- Three required seminars establish the context, objects, themes, problems, and methods defining the program, with special attention to leading examples of historical movements and contemporary problems.
- Proseminar: Designed to acquaint students with the RPC faculty and their various approaches to the field, this seminar introduces students to key theories, vocabularies, and analytics used in the fields of Rhetoric and Cultural Studies.
- Modes of Cultural Analysis: This seminar prepares students to engage in the cultural analysis of communicative forms, genres, and practices as situated in given contexts and historical moments. As such, it begins with the examination of some of the complex, even contradictory concepts of “culture” that have been used to describe and analyze the constitution and consequences of communicative behavior. Drawing on political economy, critical cultural theory, and the literatures on identity, subject, and community formation, this course introduces students to the challenges involved in connecting rhetoric and culture.
- Classical Rhetoric and its Afterlives: This seminar attends to several of the classic texts in the history of rhetoric as it can be a tradition of erudition for the study of discourse, culture, and the conduct of inquiry, with particular regard to the problem of having to invent that tradition within the modern era. The purpose of the seminar is to help each student develop hermeneutic strategies for productive use of the historical legacy in respect to contemporary theoretical interests, institutional practices, and cultural conditions. The course includes representative texts from Greek and Roman antiquity as well as examples from later historical periods of significant recuperations and reconsiderations of the classical legacy.
- Additional courses: Each degree-track student will develop, in consultation first with a temporary advisor and later with the dissertation advisor and the consent of the program faculty, a plan of curricular study to maintain normal progress toward completion of a Ph.D. It is assumed that many of the courses will be taught by core RPC faculty but that others will include offerings by CS department faculty and faculty from around the university. Students entering with a B. A. typically take 27 courses. Students entering with an M. A. typically take 18 courses. Some independent study courses can be used to prepare for the qualifying exams.

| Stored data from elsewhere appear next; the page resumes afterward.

Crystal	Symmetry	Case	Theory	Remark	Mean atomic volume [Å³ per atom]	experiment
RhAuAg4	Pmmm	-	DFT-HSE06	-	17.1	-
Ti2Pd2GeSi	R3m	-	DFT-PBEsol	-	16.7	-
tantalum digermanide (TaGe2)	I4/mmm	-	BEEF-vdW	-	16.5	TaGe2 (P6222): volume = 15.79 Å³/atom (diffraction)
KNaMg2Ge4O10F2	C2/m	-	SevenNet-l3i5 (machine-learned potential)	-	14.1	-
Sr3Sc2O5Se	P4/mmm	-	DFT-r2SCAN	-	16.6	-
CuAl2-type Ta2Ni	-	+1.5% biaxial strain in the (001) plane	DFT-HSE06	-	15.8	unstrained Ta2Ni (I4/mcm): volume = 15.69 Å³/atom (diffraction)
MgAgAsO4	Cmcm	-	PET-OMat-S (machine-learned potential)	-	12.6	-
Mg2Ge2PSb3	C2	-	PBEsol+D3(BJ)	-	28.1	-
HZO (HfZrO4)	Pmn21	-1.5% uniaxial strain along [100]	DFT-PBEsol	-	9.8	-
ZrCuGe2	P4/nmm	-	DFT (LDA)	-	15.8	-
yttrium oxysulfide (Y2O2S)	C2/c	-	DFT-PBEsol	-	16.6	-
Ba2NiCu	Amm2	-	MACE-MPA-0 (machine-learned potential)	doubtful: it relaxed to a cell whose proportions differ from the given one's by over 8%	33.7	-
SnGe3S4	Pm	-	rVV10	-	23.1	-
Cs2PbClBr5	I4mm	-	DFT-PBEsol	-	35.1	-
MnFe7N2	I4/mmm	-	DFT-PBEsol	not the ground state; doubtful: two programs disagree under PBEsol	10.1	-
Mg2OS	Pmmn	-	DFT-PBEsol	-	13.8	-
Zn2SSe	P3m1	-	DFT-r2SCAN	-	21.1	-
Co4HfTiSi4	Cmmm	-	r2SCAN+rVV10	-	12.7	-
Pd8SiGe3	I4mm	-	r2SCAN+SOC	-	15.3	-
CdZn3S2Se2	Amm2	-	DFT-PBEsol	-	22.1	-
KRbLiVTe4	I-4	-	DFT-HSE06	-	38.1	-
A15 Mo3Sn	Pm-3n	-3% biaxial strain in the (001) plane	HISS	-	15.4	-
silicon (Si)	Cmcm	-	CHGNet 0.3.0 (machine-learned potential)	-	15.2	Si (Fd-3m): volume = 20.02 Å³/atom (diffraction)
Cs5K3S2Se2	Cm	+2.4% uniaxial strain along [100]	DFT-PBEsol	-	41.9	-
Ti3MoRu4	P4/mmm	-	PET-OMat-S (machine-learned potential)	-	14.7	-
In5PAs4	I-4m2	-	DFT (LDA)	-	27.1	-
In3GaP2Sb2	C2	-	PET-OMat-S (machine-learned potential)	-	29.4	-
V3In	P4/mmm	-	DFT-r2SCAN	-	15.2	-
SrMn2H6	P6/mmm	-	DFT-PBEsol	-	9.5	-
LiSbAs2	I-42d	-	DFT-HSE06	-	26.3	-
SiGe4C	P3m1	-	HSEsol	-	18.3	-
NaCl-type magnesium selenide	-	-2% biaxial strain in the (001) plane	DFT-PBEsol	-	19.6	-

First-principles data

| Crystal | Space group | Method | Elastic constant (C44) [GPa] | Elastic constant (C55) [GPa] | Elastic constant (C66) [GPa] |
|---|---|---|---|---|---|
| ThOs2B2 (thorium osmium boride) | Fddd | r2SCAN meta-GGA | 43.6 | 93.3 | 42.2 |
Computed values

According to PBEsol, Mn at the Mo/TaN coincidence phase boundary, (110) plane of Mo against the Ta-terminated (0001) plane of WC-type TaN (areal solute density 1/1.05 nm⁻², commensurate 15:14 surface cells, θ = 0.4°, ε(TaN) = 1.4%, -0.7%) (remark: the same calculation in r2SCAN missed its lab check; an idealized interface, with no sites tried inside the TaN) has a solute-induced change in the work of separation per solute atom in the Rice-Wang model, solute on the TaN side after fracture (negative = embrittling) of 0.43 eV.
According to HSE06 on r2SCAN geometries, an O atom (bonded to 2 In and 2 Zn; 3.45 Å from the defect) at interstitial H (charge +1; as a hydroxyl; nearest metals In at 2.3 Å, In at 2.5 Å, In at 2.6 Å, Ga at 2.6 Å and In at 3.2 Å) in amorphous In-Ga-Zn-O (In:Ga:Zn = 5:1:3) (remark: such values missed their lab check; a learned potential made the glass) has a ¹⁷O NMR quadrupolar coupling parameter C_Q of -2.09 MHz.
At the r2SCAN + Boltzmann transport with a constant mean free path level, Ti2Cd [I4/mmm] (r2SCAN structure) (remark: not checked against measurements) shows a transverse Lorentz-force magnetoresistance Δρ/ρ (mean over three axes, B × MFP = 100 T nm) of 1.4 %, a transverse Lorentz-force magnetoresistance Δρ/ρ (mean over three axes, B × MFP = 1000 T nm) of 51 %, a longitudinal orbital magnetoresistance Δρ/ρ at Bℓ = 100 T nm, averaged over three axes of 0.58 % and a longitudinal orbital magnetoresistance Δρ/ρ at Bℓ = 1000 T nm, averaged over three axes of 17 %.
At the unimolecular rate theory on r2SCAN-D4//PBE0-D3(BJ) level, gaseous MoO2I (10 Pa in 100 Pa of N2) (remark: the same calculation in ωB97M-V missed its lab check on main-group rates) shows a log₁₀ k_uni,tot (s⁻¹), upper bound for one-step decomposition at T = 100 °C of -30.7, a log₁₀ k_uni,tot (s⁻¹), upper bound for one-step decomposition at T = 200 °C of -21.7, a log₁₀ k_uni,tot (s⁻¹), upper bound for one-step decomposition at T = 300 °C of -15.9 and a log₁₀ k_uni,tot (s⁻¹), upper bound for one-step decomposition at T = 400 °C of -11.9.
According to PBEsol on HSE06 geometries, Ti on Zr's site in monoclinic ZrO2 [P21/c] (charge -2, spin 1, about C1 symmetry, nucleus: Zr with 7 O at 1.98 to 2.32 Å, 3.93 Å from the atom with the most spin) has a Voronoi spin population of the atom of 0.029 electrons.
According to r2SCAN, a Zn atom (bonded to 4 O; to 5 O without the defect; 2.58 Å from the defect) at an O vacancy holding one H (charge +1; as H on metal; the missing O was bonded to 2 In and 2 Zn; nearest metals Zn at 1.8 Å, In at 2.2 Å, Zn at 2.6 Å, In at 3.1 Å and Ga at 3.1 Å) in amorphous In-Ga-Zn-O (In:Ga:Zn = 3:1:1) (remark: not checked against measurements; a learned potential made the glass; without the cell's charged background, about 0.2 eV higher per unit of positive charge; with the core hole its sign may differ) has an initial-state ΔBE(Zn 1s) vs. the Zn mean in the defect-free film of 0.04 eV and an initial-state Zn 1s core-level shift (CLS) from the same atom's binding energy in the pristine structure of 0.14 eV.
According to HISS, an O vacancy near the interface of SiO2 on the ±c polar faces of 4H-SiC (depth 2.5 Å in a-SiO2 from interface 2 with the C face (000-1) of 4H-SiC, site with 2 Si neighbours) (remark: one site in one model; the same calculation in HSE06 missed its lab check) has a spacing of the (q/q−1) and (q+1/q) charge transition levels, U_eff = ε(q/q−1) − ε(q+1/q), at q = +1 of -0.99 eV, a spacing of the (q/q−1) and (q+1/q) charge transition levels, U_eff = ε(q/q−1) − ε(q+1/q), at q = 0 of 3.85 eV and a spacing of the (q/q−1) and (q+1/q) charge transition levels, U_eff = ε(q/q−1) − ε(q+1/q), at q = -1 of 0.56 eV.
At the transition-state theory on rev-vdW-DF2//r2SCAN+rVV10 level, MoOF4 adsorbed on OH-terminated amorphous HfO2 (6.7 OH nm⁻²) (in-plane cell area 1.19 nm²) (remark: not checked against measurements; includes a rearrangement of the surface; one patch of a glass that a learned potential made; the adsorbed molecule has a nearly broken bond) shows an E_a(molecular desorption, 250 °C) in the Arrhenius rate law of 1.99 eV, a log10(k_des/s⁻¹) for molecular desorption at 150 °C of -5.8, a log10(k_des/s⁻¹) for molecular desorption at 250 °C of -1.3, a log10(k_des/s⁻¹) for molecular desorption at 350 °C of 1.8 and a log10(k_des/s⁻¹) for molecular desorption at 450 °C of 4.0.
According to r2SCAN, an O atom (bonded to 2 In and 2 Ga; 3.31 Å from the defect) at an O vacancy (charge 0; the missing O was bonded to 2 In, 1 Ga and 1 Zn; nearest metals In at 2.1 Å, Zn at 2.2 Å, In at 2.3 Å, Ga at 2.4 Å and Zn at 3.3 Å) in amorphous InGaZnO4 (remark: not checked against measurements; a learned potential made the glass; with the core hole its sign may differ) has an initial-state ΔBE(O 1s) vs. the O mean in the defect-free film of 0.67 eV and an initial-state O 1s core-level shift (CLS) from the same atom's binding energy in the pristine structure of 0.10 eV.
At the one-shot HSE06 on r2SCAN+rVV10 orbitals and geometries level, a vacuum-separated Hf0.5Zr0.5O2 (001) slab containing 4 cation planes and constructed from the non-centrosymmetric orthorhombic structure (space group Pca2_1) (polar direction c, Hf/Zr/Hf/Zr plane sequence, 1×2 slab cell, O²⁻ addition (positive face) and removal (negative face), 1 of each per 53 Å² cell) (remark: not checked against measurements; it may have no barrier to the lower form; rough, as the bare film leaves this phase; only metastable) shows a total-energy difference from the pristine slab per charge pair introduced at the surfaces (negative = stabilizing) of 3.191 eV.
According to PBE0-D3(BJ)//ωB97X-D3(BJ), the reactant complex of the gas-phase reaction CH3C(O)OH + SiH(NH2)3 → H2 + Si(NH2)3(OC(O)(CH3)) (singlet; second reactant: a molecular model of a hydride on nitride; surface modeled: silicon nitride) (remark: not checked against measurements) has an enthalpy relative to the separated reactants at 298 K of -48.8 kJ/mol.
At the HSE06 on r2SCAN+rVV10 geometries level, the 180° DW on (11-20) in wurtzite-type BeO (inversion domain boundary of armchair type, +4% equibiaxial strain ⊥ c) (remark: not checked against measurements; small changes of the gap are unreliable) shows a computed band gap (of a single domain, on the supercell's k-mesh) of 8.78 eV, a computed band gap (with the walls, on the supercell's k-mesh) of 8.69 eV, a ΔE_v (relative to single domain) of 0.06 eV and a conduction band edge relative to a single domain's of -0.03 eV.
At the optB88-vdW//PBE0-D3(BJ) level, the gas-phase reaction Al2I6 → 2 AlI3 (remark: not checked against measurements) shows a ΔH_298 of dissociation of 93.7 kJ/mol.
At the scalar-relativistic r2SCAN level, a neutral Ga atom interacting with a neutral Cs atom in vacuum (lowest-energy electronic solution found) shows a ΔE from the lowest to the next-lowest electronic configuration found at R = 0.3 Å of 0.62 eV, a ΔE from the lowest to the next-lowest electronic configuration found at R = 0.35 Å of 0.69 eV, a ΔE from the lowest to the next-lowest electronic configuration found at R = 0.4 Å of 0.64 eV, a ΔE from the lowest to the next-lowest electronic configuration found at R = 0.45 Å of 0.50 eV, a ΔE from the lowest to the next-lowest electronic configuration found at R = 0.6 Å of 0.38 eV and a ΔE from the lowest to the next-lowest electronic configuration found at R = 0.7 Å of 0.03 eV.
According to ωB97M-V/SMD//B3LYP-D4, the first transition state in the aqueous cleavage of the Si-N bond of SiH(OH)2-NHSiH3 (a cluster model of silicon nitride) by H3PO4 (3 further explicit waters, etchant at 1 mol/L, associative path; at this point: Si-O forms and H transfer) has a bond order (Wiberg) of the Si–N linkage to the departing fragment of 0.43, an IAO partial charge of the central Si of 1.60 e, a q_IAO(leaving N) of -0.94 e and a Si-O Wiberg bond order (forming bond) of 0.39.
At the r2SCAN-D4//rev-vdW-DF2 level, the sublimation 1/2 Zr2(C8H14NO2)2(OiPr)6(s) → ZrC17H35NO5(g) (C8H14NO2 has SMILES COCCN=C(C)C=C(C)[O-]) (P-1 phase, molecular solid, 1 formula unit in each primitive cell) (remark: the same calculation in rev-vdW-DF2 missed its lab check on differences between like compounds) shows a static energy of sublimation ΔE_sub, phonons and molecular vibrations excluded of 153.9 kJ/mol and a ΔH_subl at 298 K (est., static energy less 2RT) of 148.9 kJ/mol.
At the r2SCAN level, layered hexagonal (held flat) GaN with Y on 16.7% of the cation sites (clamped to the wurtzite phase's (0001) plane at -2% biaxial strain, one quasi-random Ga40Y8N48 cell) (remark: not checked against measurements) shows a total energy relative to the wurtzite-structure film of 506.0 meV per formula unit.
At the RPBE on r2SCAN+rVV10 geometries level, the TiN/o-Hf0.5Zr0.5O2/TiN stack in short circuit ((001)-oriented Pca2_1 film, Ti-terminated (111) electrodes) (8 cation planes thick, ordered alloy, rock-salt TiN strained to fit the film, abrupt single-domain model, polarization counted from cubic fluorite, with 1/2 O removed for each outermost cation at its top interface, polarized toward the top interface) (remark: not checked against measurements; the film became distorted at an interface; the reference film became distorted at an interface; includes any change in the interface's reconstruction) shows a reduction energy of the stoichiometric interface (relative to O2 at 0 K, uncorrected) of 4.71 eV per O removed.
At the ωB97M-V/SMD//B3LYP-D4 with 12 explicit outer waters level, aqueous [VO2(H2PO4)(OH)]⁻ (tetrahedral, singlet, ligand bound by 1 phosphoryl O, protonated at phosphoryl O ×2; ligand, in any protonation state: phosphate) shows a net IAO charge on the outer-sphere waters of -0.11 e.
According to harmonic transition-state theory on RPBE//rev-vdW-DF2, the reaction Si(CH3)3(N(CH3)2)* → Si(CH3)2(N(CH3)2)* + CH3* on Mo(110) has a log10 of the backward rate constant in site⁻¹ s⁻¹ at 300 °C and unit coverages of -4.1 and a log10 of the reaction probability per incident gas molecule at 300 °C of -18.3.
At the PW6B95-D3(BJ)//ωB97X-D3(BJ) (ωB97X-V for some structures) level, the gas-phase oxidative addition MoCp(CO)(NO) + CH4 → MoH(CH3)Cp(CO)(NO) (remark: the same calculation in ωB97M-V missed its lab check on transition metals' reaction enthalpies) shows an enthalpy change of the reaction at 298 K of -25.0 kJ/mol.
According to r2SCAN+rVV10, one Sb atom on free-standing monolayer 1H-MoS2 with Re in place of one Mo (where it lands) (remark: this method missed its lab check) has a perpendicular distance from the mid-plane of the sheet of 3.88 Å.
At the ωB97M-V/SMD//B3LYP-D4 with no outer waters level, aqueous [PO3(OH)]²⁻ (tetrahedral, singlet) shows an E_HOMO of -8.875 eV, an ε_LUMO (orbital may be diffuse) of 1.120 eV, a solvation free energy (continuum model) of -1017.5 kJ/mol and a dipole moment (origin at the center of mass) of 5.06 D.
According to r2SCAN (VASP), titanium on a gallium site at an antiphase domain boundary lying on (110) in cubic GaP [F-43m] (after in-plane sliding from the ideal configuration, defect charge +1, with respect to the same defect in the bulk) (remark: not checked against measurements) has a site energy at 0.9 Å from the fault center with 3 P and 1 Ga neighbors of 0.615 eV, an E_seg (2.9 Å from the fault midplane, coordinated by 4 P) of -0.080 eV, an E_seg (4.9 Å from the fault midplane, coordinated by 4 P) of -0.056 eV and an E_seg (6.8 Å from the fault midplane, coordinated by 4 P) of 0.011 eV.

- Other requirements: Students without an M.A. or equivalent degree must complete either a Master’s thesis, Master’s project or written exam en route to the Ph.D. Successful completion of three written qualifying examinations, oral defense of the exams and preliminary discussion of a prospectus, dissertation prospectus, oral defense of the prospectus, dissertation, and oral defense of the dissertation. Exams are administered by the advisor and selected other faculty who serve together as the examining committee; the committee supervising the dissertation and the oral defense of the dissertation need not be the same committee as that assembled for the qualifying examinations. Students are responsible for timely completion of the degree according to University, School, Department, and Program rules, procedures, and deadlines, and should review the written regulations of the Graduate School and the School of Communication regarding these and any other pertinent requirements.
- Additional programming, which is provided by the program, allied departments, and University centers, includes:
- conferences organized by program faculty;
- summer seminars by the Center for Global Culture and Communication: a one-week period of intensive study of a topic with a series of visiting faculty;
- ad hoc seminars: one-time sessions organized by graduate students, often focused on work in progress;
- lectures by visiting scholars.
Seminar study is supplemented by frequent conferences and summer workshops. The program also enjoys Northwestern University’s rich intellectual environment of public lectures, workshops, and conferences.
Students receive twelve-month funding for five years and other support as well, with teaching or research assistance obligations in the second, third, and fifth years.